Ferrous Scrap

Bulk freight increases complicate ferrous trade flows
Written by Stephen Miller
June 19, 2025
There has been a sharp increase in bulk freight rates from the Eastern ports of North America over the last several weeks. Freight rates have risen $30-$50 on transatlantic cargoes, depending on the final destination. It is particularly affecting Handymax vessels that are widely used to export ferrous scrap.
Over the last month, bulk scrap sales from the US to Turkey have not materialized. Part of the reason, besides comparatively low pricing in Turkey versus US domestic levels, may be the swift increase in freight. However, several other factors have played a role.
SMU contacted a North American scrap exporter about this situation. He said freight costs to Mediterranean destinations have approached $40 per metric ton (mt). This is up from $24-$27 mt just two weeks ago.
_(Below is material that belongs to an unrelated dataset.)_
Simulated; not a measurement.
{"material": "amorphous Si₆₇La₁₄Sr₁₄Sc₅ oxynitride with 22% N", "family": "silicate, aluminate and oxynitride glasses", "design": {"Al": 0, "Mg": 0, "Sr": 14, "La": 14, "Y": 0, "Sc": 5, "Ta": 0, "Ti": 0, "nitrogen": 22}, "nominal_atomic_percent": {"Si": 25.87, "La": 5.41, "Sr": 5.41, "Sc": 1.93, "O": 47.88, "N": 13.51}, "method": "A learned potential (a NEP fitted to r²SCAN) cooled 16 melts of about 400 atoms from 3946 K at 7 K/ps in LAMMPS. Anions were kept from pairing in the melts, and any percentage of N in the name is of the anions. The densities and neighbours are the potential's, at 300 K, over the 16 that stayed amorphous. The mean coordination counts the anions around a cation, which lie within 3.2 Å of La, 2.75 Å of Sc, 2.1 Å of Si and 3.3 Å of Sr, or 0.1 Å more for nitrogen. The neighbours are counted in the same way. The rest are means over small cells, which the potential quenched faster. r²SCAN in the DFT code relaxed the atoms without spin, in a cell whose volume the potential had set, and HSE06 was run on the result. A gap lies between a cell's highest filled and lowest empty levels at Γ, so tail and defect states count. The formation energy is from the elements' crystals and O₂ and N₂ molecules, with no correction. The quench is many orders of magnitude faster than any real melt's, and the glass has no hydrogen or pores, so a deposited film may be denser or lighter. This composition may crystallise, unmix or lose nitrogen when it is really melted.", "check_against_measurements": {"summary": "This method's density was compared with 56 measurements on bulk silicate, aluminate and oxynitride glasses, of which 23 were new after the potential's last refit. It was 4% low on average and 11% low at worst, in the only glass with Ta, and a change between two glasses was off by 3.7% (root mean square). Only one glass had Ti, and every one with nitrogen also had Mg, Sr, Sc, Y or La. The number density is the same quantity over the known mean mass, so it has the same errors. No deposited film was compared, and nor was any gap, formation energy or coordination number.", "properties": {"density": {"bar": "met", "least_change_taken_as_resolved": "8%"}, "number density": {"bar": "met", "least_change_taken_as_resolved": "8%"}}}, "density_g_per_cm3": {"mean": 3.54, "standard_error": 0.009}, "atoms_per_nm3": {"mean": 71.173, "standard_error": 0.173}, "mean_coordination": {"mean": 4.953, "standard_error": 0.008}, "formation_energy_ev_per_atom": {"mean": -2.675, "standard_error": 0.014}, "r2scan_gap_ev": {"mean": 3.419, "standard_error": 0.093}, "hse06_gap_ev": {"mean": 4.494, "standard_error": 0.081}, "each_glass_density_g_per_cm3": [3.502, 3.566, 3.506, 3.504, 3.565, 3.574, 3.556, 3.483, 3.603, 3.585, 3.515, 3.546, 3.528, 3.484, 3.551, 3.572], "neighbours": {"La": {"O": {"number": 5.709, "distance_angstrom": 2.583}, "N": {"number": 1.36, "distance_angstrom": 2.703}}, "Sc": {"O": {"number": 4.415, "distance_angstrom": 2.145}, "N": {"number": 1.081, "distance_angstrom": 2.269}}, "Si": {"O": {"number": 2.771, "distance_angstrom": 1.647}, "N": {"number": 1.232, "distance_angstrom": 1.717}}, "Sr": {"O": {"number": 5.928, "distance_angstrom": 2.698}, "N": {"number": 1.251, "distance_angstrom": 2.863}}}, "small_cells": {"asked": 6, "relaxed": 6, "with_hse06": 6, "whose_relaxation_ended_early": 0, "with_crystalline_order": 0}, "run_times": ["a learned potential's quench at 7 K/ps in LAMMPS, 4 melts to a run, 4 runs (399 to 401 atoms): 3,653 to 4,349 s each on 4 vCPUs (AMD EPYC).", "a learned potential's quench of 6 small cells in LAMMPS (80 atoms): 192 s on 4 vCPUs (AMD EPYC).", "r²SCAN relaxation, 6 runs (78 to 83 atoms): 40 to 117 s each on 16 vCPUs (Intel Xeon).", "r²SCAN single point, 6 runs (78 to 83 atoms): 7 to 28 s each on 16 vCPUs (Intel Xeon).", "HSE06 single point, 6 runs (78 to 83 atoms): 16 to 42 s each on 16 vCPUs (AMD EPYC, Intel Xeon)."]}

“It is a supply and demand situation,” he said, adding there has been an increase in the shipment of other bulk commodities like coal products, wood chips and wood pellets. Another factor is the cost of fuel which has spiked due to the conflict in the Middle East. Also, the European restrictions on the type fuel vessels use in the Mediterranean Sea has added to the overall costs, he said.
Another cause is the recently proposed port cost assessments for Chinese-built carriers and fleets that employ them. This has reduced the number of vessels in position to avail themselves to US bookings. In speaking with a US-based shipping company, they told SMU of their total fleet, ~25% are of Chinese construction. This is another example of the unintended consequences of restraints on international trade, whether by tariffs or other punitive measures.
Revisiting the effects on scrap exports from North America, the buyers in Turkey have concentrated their procurements on scrap cargoes from Northern Europe. Rates to Turkey have not followed the uptrend in the US. This has caused shipping companies to position their vessels in this area of Europe and away from the US and Canada. Even with the prospects of higher freights available in North America, the cost of deadheading to the USEC is not worth the trip. They fare much better on the Northern Europe to Turkey route.
It is difficult at this time to understand how long this situation will last. It seems economic, and geopolitical and protectionist considerations have come together for this perfect storm.